Showing posts with label Ghost Train to New Orleans. Show all posts
Showing posts with label Ghost Train to New Orleans. Show all posts

Tuesday, July 17, 2018

Fictional Journeys


by Paula Gail Benson


I’m a great admirer of Charlaine Harris, Toni L.P. Kelner, and Dana Cameron, who all have seamlessly shifted between traditional mysteries and paranormal mysteries (as well as novels and short stories for each genre). I find it fascinating to delve into the worlds of creatures who coexist with humans, yet have their own infrastructure.

Maybe dipping back into mythology earlier this summer with Madeline Miller’s Song of Achilles and Circe was a good precursor for some paranormal reading. Also, I have to admit being intrigued when a work colleague read a recent short story I’d written and said it reminded her of Mur Lafferty’s The Shambling Guide to New York City (2013). My colleague was kind to share her copy and I found myself immersed in a familiar, yet very unique Big Apple.


Looking at the cover of the Shambling Guide gives you a flavor of what you’ll be encountering. It shows a young woman walking along a city street and passing by a man with a tail, a monster perched on the hood of a cab, and a skyscraper with a dragon at the uppermost tower. The book’s structure intersperses segments from a city guidebook with episodes in the young woman’s life.


Mur Lafferty
Mur Lafferty’s protagonist, Zoe, shares some of the author’s own background. Mur, from Durham, NC, is both a podcaster (I Should Be Writing) and award winning and nominated science fiction writer. Zoe has left a great job in a Raleigh, NC, travel publishing company (after a horrendous affair with her boss) and is trying to re-establish herself in NYC. When Zoe sees a description of an editorial position that seems tailor-made for her, she wonders why the people involved with the company encourage her not to apply. Stubbornly, she submits a proposal and is given the opportunity, which means she’ll be writing a guidebook to New York aimed at “coterie,” or vampires, zombies, dragons, sprites, fairies, death goddesses, succubi and incubi, and similar creatures. The primary reason Zoe has been warned against applying for the position is that the office is staffed with vampires, zombies, and an incubus, who consider her food. Also, the new CR (Coterie Resources) employee is a “construct” (golem or created monster, like the one in Frankenstein) who has the head of one of Zoe’s ex-boyfriends.

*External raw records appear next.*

Relaxed structures: Cs2NaInF6

In Cs2NaInF6, every Cs atom was replaced by K or Rb. Each began in the structure of Cs2NaInF6, and the atoms and the lattice relaxed within its symmetry.

Cs2NaInF6 (Fm-3m), relaxed in PBEsol (GPAW):
{"group": "Fm-3m", "cell": {"a": 8.871}, "sites": [["Cs", "8c", 0.25, 0.25, 0.25], ["F", "24e", 0, 0, 0.2358], ["In", "4a", 0, 0, 0], ["Na", "4b", 0, 0, 0.5]]}

Cs2NaInF6 (Fm-3m), relaxed in LDA (Quantum ESPRESSO):
{"group": "Fm-3m", "cell": {"a": 8.655}, "sites": [["Cs", "8c", 0.25, 0.25, 0.25], ["F", "24e", 0, 0, 0.2384], ["In", "4a", 0, 0, 0], ["Na", "4b", 0, 0, 0.5]]}

K2NaInF6 (Fm-3m), unstable to distortion according to a learned potential, relaxed in PBEsol (GPAW):
{"group": "Fm-3m", "cell": {"a": 8.574}, "sites": [["F", "24e", 0, 0, 0.2413], ["In", "4a", 0, 0, 0], ["K", "8c", 0.25, 0.25, 0.25], ["Na", "4b", 0, 0, 0.5]]}

K2NaInF6 (Fm-3m), unstable to distortion according to a learned potential, relaxed in LDA (Quantum ESPRESSO):
{"group": "Fm-3m", "cell": {"a": 8.367}, "sites": [["F", "24e", 0, 0, 0.2436], ["In", "4a", 0, 0, 0], ["K", "8c", 0.25, 0.25, 0.25], ["Na", "4b", 0, 0, 0.5]]}

Rb2NaInF6 (Fm-3m), relaxed in PBEsol (GPAW):
{"group": "Fm-3m", "cell": {"a": 8.678}, "sites": [["F", "24e", 0, 0, 0.2395], ["In", "4a", 0, 0, 0], ["Na", "4b", 0, 0, 0.5], ["Rb", "8c", 0.25, 0.25, 0.25]]}

Rb2NaInF6 (Fm-3m), relaxed in LDA (Quantum ESPRESSO):
{"group": "Fm-3m", "cell": {"a": 8.466}, "sites": [["F", "24e", 0, 0, 0.2419], ["In", "4a", 0, 0, 0], ["Na", "4b", 0, 0, 0.5], ["Rb", "8c", 0.25, 0.25, 0.25]]}

Rb2NaInF6 (Fm-3m), held on the lattice of Cs2NaInF6, relaxed in PBEsol (GPAW):
{"group": "Fm-3m", "cell": {"a": 8.871}, "sites": [["F", "24e", 0, 0, 0.236], ["In", "4a", 0, 0, 0], ["Na", "4b", 0, 0, 0.5], ["Rb", "8c", 0.25, 0.25, 0.25]]}

Rb2NaInF6 (Fm-3m), held on the lattice of Cs2NaInF6, relaxed in LDA (Quantum ESPRESSO):
{"group": "Fm-3m", "cell": {"a": 8.655}, "sites": [["F", "24e", 0, 0, 0.2385], ["In", "4a", 0, 0, 0], ["Na", "4b", 0, 0, 0.5], ["Rb", "8c", 0.25, 0.25, 0.25]]}

Relaxed structures: Bi

Biaxial strain was applied to pure Bi in the (100) plane. Positive strain is tensile. The atoms and the rest of the lattice relaxed, so that the only stress is the imposed one.

Bi (Cmce), -0.5% biaxial strain in the (100) plane, relaxed in PBEsol (VASP):
{"group": "Cmce", "cell": {"a": 11.407, "b": 6.63, "c": 6.5}, "sites": [["Bi", "8d", 0.2065, 0, 0], ["Bi", "8f", 0, 0.183, 0.3343]]}

Bi (Cmce), +0.5% biaxial strain in the (100) plane, relaxed in PBEsol (VASP):
{"group": "Cmce", "cell": {"a": 11.274, "b": 6.697, "c": 6.565}, "sites": [["Bi", "8d", 0.2066, 0, 0], ["Bi", "8f", 0, 0.1821, 0.3357]]}

Bi (Cmce), +1% biaxial strain in the (100) plane, relaxed in PBEsol (VASP):
{"group": "Cmce", "cell": {"a": 11.2, "b": 6.73, "c": 6.598}, "sites": [["Bi", "8d", 0.2068, 0, 0], ["Bi", "8f", 0, 0.181, 0.3358]]}

Bi (Cmce), +1% biaxial strain in the (100) plane, other dimensions held, relaxed in PBEsol (VASP):
{"group": "Cmce", "cell": {"a": 11.343, "b": 6.73, "c": 6.598}, "sites": [["Bi", "8d", 0.2054, 0, 0], ["Bi", "8f", 0, 0.1833, 0.3379]]}

Relaxed structures: BaIrGe

Films of BaIrGe with (001) faces were cut to different thicknesses. Each has the bulk's composition, and bare surfaces. Indices refer to the conventional cell of the ordered crystal (P213). The in-plane lattice was held at the bulk's, and all atoms relaxed.

BaIrGe (P213), relaxed in r2SCAN+D3(BJ)-ATM:
{"group": "P2_13", "cell": {"a": 6.734}, "sites": [["Ba", "4a", 0.1029, 0.1029, 0.1029], ["Ge", "4a", 0.0988, 0.5988, 0.9012], ["Ir", "4a", 0.159, 0.341, 0.659]]}

The (001) surface of BaIrGe (P213), 6.7 Å film, relaxed in r2SCAN:
12
Lattice="6.7587 0 0 0 6.7587 0 0 0 18.5089" pbc="T T F"
Ba 2.749 4.175 6.471
Ge 6.049 2.564 6.911
Ir 1.414 1.688 7.212
Ir 4.126 2.113 8.183
Ba 6.051 6.113 8.329
Ge 2.69 0.244 8.574
Ge 4.069 3.623 9.935
Ba 0.708 2.734 10.18
Ir 2.633 5.492 10.326
Ir 5.345 5.067 11.297
Ge 0.709 5.943 11.598
Ba 4.01 0.795 12.038

The (001) surface of BaIrGe (P213), 6.7 Å film, relaxed in PBEsol:
12
Lattice="6.7025 0 0 0 6.7025 0 0 0 18.5089" pbc="T T F"
Ba 2.719 4.16 6.53
Ge 5.99 2.549 6.902
Ir 1.411 1.686 7.216
Ir 4.079 2.069 8.171
Ba 5.985 6.088 8.368
Ge 2.646 0.205 8.572
Ge 4.056 3.556 9.936
Ba 0.718 2.736 10.141
Ir 2.624 5.42 10.338
Ir 5.292 5.037 11.292
Ge 0.713 5.9 11.607
Ba 3.984 0.809 11.979

The (001) surface of BaIrGe (P213), 6.7 Å film, relaxed in r2SCAN+D3(BJ)-ATM:
12
Lattice="6.734 0 0 0 6.734 0 0 0 18.5089" pbc="T T F"
Ba 2.739 4.17 6.465
Ge 6.032 2.56 6.902
Ir 1.416 1.676 7.202
Ir 4.115 2.105 8.179
Ba 6.033 6.088 8.333
Ge 2.683 0.236 8.572
Ge 4.051 3.603 9.937
Ba 0.701 2.721 10.176
Ir 2.619 5.472 10.33
Ir 5.318 5.043 11.307
Ge 0.702 5.927 11.607
Ba 3.995 0.803 12.044

The (001) surface of BaIrGe (P213), 10.1 Å film, relaxed in r2SCAN:
18
Lattice="6.7587 0 0 0 6.7587 0 0 0 21.86" pbc="T T F"
Ba 2.768 4.314 6.43
Ge 5.99 2.71 6.998
Ir 1.405 1.902 7.124
Ba 6.12 6.181 8.285
Ge 2.766 0.422 8.379
Ir 4.113 2.414 8.358
Ir 2.234 5.558 9.968
Ba 0.694 2.708 10.138
Ge 4.059 3.987 10.18
Ba 4.073 0.671 11.723
Ge 0.68 6.151 11.68
Ir 5.613 4.58 11.892
Ir 0.733 0.965 13.502
Ge 6.145 2.957 13.481
Ba 2.74 3.957 13.575
Ir 4.785 1.477 14.736
Ge 2.61 0.669 14.862
Ba 6.147 5.824 15.43

The (001) surface of BaIrGe (P213), 10.1 Å film, relaxed in PBEsol:
18
Lattice="6.7025 0 0 0 6.7025 0 0 0 21.86" pbc="T T F"
Ba 2.739 4.296 6.478
Ge 5.939 2.696 7.028
Ir 1.416 1.911 7.167
Ba 6.069 6.14 8.336
Ge 2.752 0.381 8.385
Ir 4.056 2.387 8.368
Ir 2.205 5.472 9.967
Ba 0.687 2.685 10.136
Ge 4.034 3.93 10.194
Ba 4.038 0.667 11.724
Ge 0.682 6.124 11.666
Ir 5.556 4.582 11.893
Ir 0.705 0.964 13.492
Ge 6.104 2.97 13.475
Ba 2.718 3.914 13.524
Ir 4.768 1.44 14.693
Ge 2.588 0.655 14.832
Ba 6.091 5.757 15.382

The (001) surface of BaIrGe (P213), 10.1 Å film, relaxed in r2SCAN+D3(BJ)-ATM:
18
Lattice="6.734 0 0 0 6.734 0 0 0 21.86" pbc="T T F"
Ba 2.756 4.309 6.425
Ge 5.97 2.705 6.999
Ir 1.407 1.896 7.124
Ba 6.094 6.155 8.292
Ge 2.758 0.413 8.381
Ir 4.097 2.404 8.361
Ir 2.223 5.53 9.97
Ba 0.689 2.691 10.139
Ge 4.044 3.964 10.185
Ba 4.056 0.676 11.721
Ge 0.677 6.137 11.675
Ir 5.59 4.571 11.89
Ir 0.73 0.963 13.499
Ge 6.125 2.954 13.479
Ba 2.727 3.946 13.568
Ir 4.774 1.471 14.736
Ge 2.603 0.662 14.861
Ba 6.123 5.791 15.435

Zoe’s story begins as adventure, very much like Alice slipping down the rabbit hole, but it quickly becomes a thriller where Zoe, with her blunt approach to all things coterie, has to save the city itself from a rogue “zoetist” (a person who gives life to inanimate objects, like Dr. Frankenstein). In explaining zoetists and their constructs, Mur brings many different folklore traditions to the narrative, meshing them together in a manner that is both believable and informative.


At first, I wondered if the excerpts from the guidebook would be distracting from Zoe’s story. Instead, I found they enhanced and broadened it, introducing background in a manner that did not intrude upon and sometimes foreshadowed the action. Reading the Amazon reader comments, I noticed one person expressed a desire for the entire guidebook. Another commenter suggested that Mur’s book was about tolerance. I agree. The characters in the book all had many fundamental differences, but found ways to work together for the greater good.


I have to admit I've ordered the second book in the series, Ghost Train to New Orleans (2014), maybe as much from hearing about Shari Randall’s journey there as well as anticipating what Zoe and her staff will encounter as they write a supernatural tour guide for the Big Easy. The vicarious travel to both the cities and the paranormal world makes for some delightful vacation reading.

What fictional trips have you taken lately?